'I was addicted to the platform'

That time I ACTUALLY deleted Instagram

A smartphone screen displays icons of social networks, with Instagram in the middle.
Photo: Pexels

I had wanted to delete Instagram from my phone for years. It seemed impossible, as well as pointless, and painful. The feasibility of my plan seemed scarce. I even went as far as to delete the app from my phone a couple of times — every week — when I felt my mental health plummeting. Yet, I would bounce back into it as my mind craved the scrolling, the surveillance of my friends' curated lives, as well as my own.

It actually took me years to finally stop using Instagram and I am not sure how it happened. I now can admit that I was addicted to the platform, not because it added to my life, but rather because it filled my time with blank space. So, I had to learn how to fill that void and the discomfort that followed was undeniable.

I liked the noise that Instagram made because it distracted me from my thoughts. But my thoughts were not even painful, I simply returned to Instagram because it removed the responsibility implied in deciding to do something with my time; freedom was terrifying.

After trying around fifty times, I managed to delete Instagram and have not gone on it for months. That is unprecedented for me. I wish I could remember how I did it and why this time my effort led to a different outcome. I do believe that a big part of me wanted to go back to the entertainment forms that I relied on when I was younger: reading, walking, running, and contemplating. Remembering the happiness and sense of pride I felt made me want to regain those feelings. The process of adjustment has not been too simple, though, as it has involved what I see as a rewiring of my brain. Still, there have been a couple of things I have noticed; some awkward, scary and embarrassing thoughts that are hard for me to admit.
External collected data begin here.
Computed values

Formula & Space group & System & Method & Remark & Result \\
\hline
MgV$_2$O$_2$F$_6$ & C2, no. 5 & neutral interstitial F (F$_{i}$), calculated in a cell of 33 atoms & LDA & - & cell spin magnetic moment 5 Bohr magnetons; largest atomic spin magnetic moment 0.924 Bohr magnetons \\
Hf$_3$Co$_7$Ni$_2$ & C2/m, no. 12 & neutral Co-on-Hf antisite defect (Co$_{Hf}$) (20-fold site), calculated in a cell of 36 atoms & r²SCAN & - & density of states N(E) averaged over approximately E$_F$ ± 0.4 eV 0.882 states/eV per atom; degree of spin polarisation around E$_F$ -46.41 %; cell spin magnetic moment 29.02 Bohr magnetons; largest atomic spin magnetic moment 1.998 Bohr magnetons \\
Co$_3$Cu$_2$ & R$\bar{3}$m, no. 166 & (10$\bar{1}$1) surface plane, 6.4 Å slab & GGA-PBEsol & - & work function φ 4.64 eV \\
Ti$_4$AuAsN$_2$ & P$\bar{6}$m2, no. 187 & (11$\bar{2}$0) surface plane, 6.1 Å slab & rev-vdW-DF2 & - & density of states N(E) averaged over approximately E$_F$ ± 0.2 eV 0.603 states/eV per atom \\
Hf$_2$Si & I4/mcm, no. 140 & Ir atom occupying a Si lattice site (Ir$_{Si}$), 1 in every 8 substituted & r²SCAN & - & lattice parameter along the a axis 6.534 Å; lattice parameter c 5.228 Å; average distance from the dopant site to its 10 nearest neighbors 2.758 Å; volume change per atom 0.748 % \\
LuH$_2$Br & - & neutral H-site vacancy (V$_{H}$) (10-fold site) in a sheet, calculated in a cell of 32 atoms & r²SCAN & doubtful: the moment doesn't fit the electron count, so bands are partly filled on this k-mesh & cell spin magnetic moment 0.778 Bohr magnetons; largest atomic spin magnetic moment 0.036 Bohr magnetons \\
ScIn$_3$S$_6$ & R3, no. 146 & Ga atom occupying an In lattice site (Ga$_{In}$) (site 1 of 3), 1 in every 12 substituted & LDA & - & calculated largest energy gap near the Fermi level 1.187 eV; calculated energy gap between occupied and unoccupied states 1.187 eV \\
NbWS$_3$Te & Pm, no. 6 & neutral Nb-on-W antisite defect (Nb$_{W}$), 36 atoms per supercell, pure elements as reference & rVV10 & - & formation energy -0.93 eV \\
Cd$_2$Zn$_5$S$_5$Se$_2$ & R3m, no. 160 & neutral O interstitial (O$_{i}$), 42 atoms per supercell, pure elements as reference & GGA-PBEsol & - & formation energy 0.27 eV \\
MgCd3STe3 & P3m1 & (11-20) surface, 11.1 Å film & mBEEF & - & IP 5.73 eV \\
TaV$_2$Si$_6$ & C222, no. 21 & W atom occupying a Ta lattice site (W$_{Ta}$), 1 in every 4 substituted & PET-OMAD-S (machine-learned potential) & - & ΔE$_{sub}$ 0.29 eV \\
Hf$_2$Zr$_2$C$_3$ & P$\bar{1}$, no. 2 & neutral Zr-site vacancy (V$_{Zr}$), calculated in a cell of 28 atoms & GGA-PBEsol & - & density of states N(E) averaged over approximately E$_F$ ± 0.4 eV 0.385 states/eV per atom \\
K2CdSiTe4 & - & (100) film, about 13 Å thick (on the ordered crystal's own axes), with S for the outermost Te & GGA-PBEsol & - & calculated lowest direct band-gap energy E$_{dir}$ 1.614 eV \\
Sc$_{12}$InAl$_3$ & P4/mmm, no. 123 & Cd atom occupying an Al lattice site (Cd$_{Al}$) (site 2 of 2), 1 in every 6 substituted & HISS & - & density of states N(E) averaged over approximately E$_F$ ± 0.4 eV 1.051 states/eV per atom \\
Ti$_2$TaB$_6$ & P$\bar{3}$1m, no. 162 & neutral B-site vacancy (V$_{B}$), calculated in a cell of 27 atoms & HSE & - & density of states N(E) averaged over approximately E$_F$ ± 0.4 eV 0.117 states/eV per atom \\
Al$_5$Ga$_3$As$_6$Sb$_2$ & Cm, no. 8 & - & MACE-MPA-0 (machine-learned potential) & - & heat of formation -0.35 eV per atom \\
CaLa$_2$Pd$_2$ & P4/mbm, no. 127 & (101) surface plane, 12.7 Å slab & GGA-PBEsol & - & γ$_{surf}$ 1.05 J/m^2 \\
La$_5$As$_4$S & I4/mmm, no. 139 & (110) surface plane, 12.1 Å slab & GGA-PBEsol & - & calculated band gap 0.00 eV \\
KPrS$_2$ & R$\bar{3}$m, no. 166 & - & GGA-PBEsol & - & density of states N(E) averaged over approximately E$_F$ ± 0.4 eV 1.377 states/eV per atom; degree of spin polarisation around E$_F$ 99.98 %; largest atomic spin magnetic moment 1.977 Bohr magnetons \\
Nb2Co3Cu & R-3m & neutral Co-on-Nb antisite, 24-atom cell & PBEsol+DMFT & - & maximum dynamically screened moment of a d shell in the paramagnetic state 0.825 Bohr magnetons; largest instantaneous d-shell magnetic moment 1.769 Bohr magnetons \\
rock-salt CrN & - & Au atom occupying a Cr lattice site (Au$_{Cr}$), 1 in every 16 substituted & r²SCAN & not the ground state & ΔE$_{sub}$ 6.11 eV \\
LiAgCl$_2$ & P$\bar{4}$m2, no. 115 & neutral Cl-site vacancy (V$_{Cl}$), calculated in a cell of 32 atoms & GGA-PBEsol & - & cell spin magnetic moment 1 Bohr magnetons; largest atomic spin magnetic moment 0.122 Bohr magnetons \\
2H-TaSe$_2$ & - & Fe atom occupying a Ta lattice site (Fe$_{Ta}$), 1 in every 8 substituted & GGA-PBEsol & - & density of states N(E) averaged over approximately E$_F$ ± 0.4 eV 0.517 states/eV per atom; cell spin magnetic moment 0.000 Bohr magnetons; largest atomic spin magnetic moment 0.000 Bohr magnetons \\
Y$_4$TaN$_5$ & I4, no. 79 & (110) surface plane, 10.5 Å slab & HSEsol & - & work function φ 2.54 eV \\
Calculated properties

According to r²SCAN+rVV10, the (0001) face of NbTi2Te6 in P-31m, trigonal has an E_vac − EF of 4.89 eV.

At the r2SCAN level, Re4Mo3Al4NaO27 in Pmc2_1, orthorhombic shows an E_f of -2.22 eV atom⁻¹.

According to r²SCANh, of the electrons alone, at long wavelengths, Ti3GeO8 in Cmmm, orthorhombic has an optical anisotropy Δn of 0.205 and a refraction index of 2.393.

At the r2SCAN level, WMgCaBaN4 in P2_1/c, monoclinic shows a computed bandgap energy of 2.42 eV.

According to r²SCAN with the coupling to phonons, Zr5KN6 in P-3m1, trigonal has a r2SCAN Sommerfeld coefficient of 11.42 mJ/(mol K²).

At the r2SCAN level, KTe2 in C2/c, monoclinic shows a net magnetic moment μ of 0.00 μB per atom.

According to r2SCAN, ScNb2CN2 in P-3m1 has a bulk elastic modulus of 271 GPa.

At the r²SCAN+rVV10 level, In7YN8 in P3m1, trigonal shows a shear modulus G of 49 GPa and an elastic modulus (E) of 132 GPa.

At the Eliashberg theory (on r²SCAN's linear response, with PBEsol's spin-orbit correction) level, Zr5MgSb2 in P-4m2, tetragonal (spin-orbit: if heavy) shows a coherence length ξ of the defect-free superconductor from r2SCAN, with any correction for spin-orbit interaction of 103 nm, a r2SCAN pairing gap variation over the Fermi surface, with spin-orbit correction if any of 46 % and a λ × mean-squared phonon energy from r2SCAN (SOC correction included, if any) of 171 meV².

At the r2SCAN level, V2Ir2Ge9 in Imm2 shows an E_f of -0.18 eV atom⁻¹.

According to HSE06 with spin-orbit coupling where it matters, at 300 K, P4S6 in F-43m, cubic has a HSE06 electron DOS mass of 1.88 m₀.

At the r²SCAN+rVV10 level, Sc3PbBiTe in P63mc shows a cell volume per atom of 26.6 Å3/atom.

According to r2SCAN, the (21-30) face of PaB12 in P6_3/mmc, hexagonal has an E_surf of 2.46 J/m².

According to r2SCAN, Ti2CS MAX phase has a cell volume per atom of 12.5 Å3/atom. Experimentally, it has a volume of 12.49 Å³/atom (diffraction).

At the rev-vdW-DF2 level, SbSe in P-3m1, trigonal shows an E_f of -0.21 eV atom⁻¹.

According to r²SCAN, with independent particles, Bi3Al2GaInAs in Cm, monoclinic (gap: HSE06) has a layer thickness d (OD = 3, λ = 193 nm) of 53 nm, a thin-film refractive index (n) at λ = 193 nm of 0.86 and an extinction coefficient k of the film at 193 nm of 2.14.

At the rev-vdW-DF2 level, PbICl in Pnma, orthorhombic shows a volumetric mass density of 6.76 g/cm^3 and an energy relative to the most stable decomposition products of -2 meV atom⁻¹.

According to r²SCAN+U, V6Ir5AlO24 in Cmm2, orthorhombic has a shear modulus G of 113 GPa and an elastic modulus (E) of 296 GPa.

According to r2SCAN, Sc3SiS2 in Immm, orthorhombic has a cell volume per atom of 18.7 Å3/atom.

According to r2SCAN, Sc2InN in P63/mmc has a volumetric mass density of 5.30 g/cm^3, an energy relative to the most stable decomposition products of 39 meV atom⁻¹, an atomization energy per atom of 5.14 eV atom⁻¹ and a DOS at EF of 0.54 per eV per atom.

At the r2SCAN level, RuCuO2 in P2_1/m, monoclinic (element: O, hole: whole) shows a first peak position above the first inflection point of 2.2 eV.

At the r²SCAN+rVV10 level, HgSn2Se3 in C2/m shows a cell volume per atom of 26.5 Å3/atom.

At the r2SCAN level, LiCu2AlS4 in I-4 shows an energy width ΔE of the transparent range above the lowest plasmon resonance of 0.00 eV, a width of the spectral range with hyperbolic behavior of 0.00 eV, a chroma in the L*a*b* color space of 19, a L* colour parameter of 30, an a* (+ red, − green) of 17 and a b* (yellowness/blueness) of -8.

According to r²SCAN with the coupling to phonons, Bi4Sm3 in P4/nmm, tetragonal has a r2SCAN Sommerfeld coefficient of 18.16 mJ/(mol K²).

Simulation summary

With PBEsol, we obtain for SrC2 [C2/m] (remark: without LO-TO splitting) a top optical phonon of 1878 cm⁻¹. Measurements on SrC2 (I4/mmm) find a highest zone-centre phonon of 1852 cm⁻¹ (Raman).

First-principles data

PBE+D3(BJ) gives Se_S (site 1 of 2) in S2Ta (space group #166) (1 in every 16 substituted) a density of states N(E) averaged over approximately EF ± 0.4 eV of 0.437 states/eV per atom.
DFT-LDA gives BCo3 (space group #62) a density of states N(E) averaged over approximately EF ± 0.4 eV of 1.154 states/eV per atom, a near-EF spin polarization of -46.97 % and a largest local spin magnetic moment μ_spin of 1.084 Bohr magnetons. When it is measured, the ordered moment is 1.116 μB (for Co, saturation magnetization).
optB88-vdW predicts that Ga_Ge in ordered Sn0.5Ge0.25Si0.25 (space group #166) (dopant: Ga, 25%) has a density of states N(E) averaged over approximately EF ± 0.4 eV of 0.186 states/eV per atom.
GGA-PBE predicts that N_C in Al2CSZr4 (space group #164) (1 in every 4 substituted) has a density of states N(E) averaged over approximately EF ± 0.4 eV of 0.446 states/eV per atom.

First-principles data

crystal & symmetry & functional & remark & highest zone-center phonon frequency [cm⁻¹] \\
\hline
AgLiO & F$\bar{4}$3m & GGA-PBEsol & without LO-TO splitting & 262 \\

When I ate gorgeous food or went to a new city, I suddenly lacked the motivation to capture moments. What was the point? I suddenly had to live my life for me, the beauty was to be found by me — there was no ulterior motive because I did not have to justify my life to my friends and acquaintances on Instagram. I am trying to learn to enjoy experiences that I used to label as “aesthetic” or “poetic” due to the presence of a watcher evaluating my experience. I have now become the sole judge of what is valuable to me and, with this increased sense of agency, I have discovered a new sense of freedom. I used to believe that I needed social media, even though I did not even enjoy being a part of it. Now I am happy knowing that there is no need for me to engage in something that was destroying my sense of ownership over my life.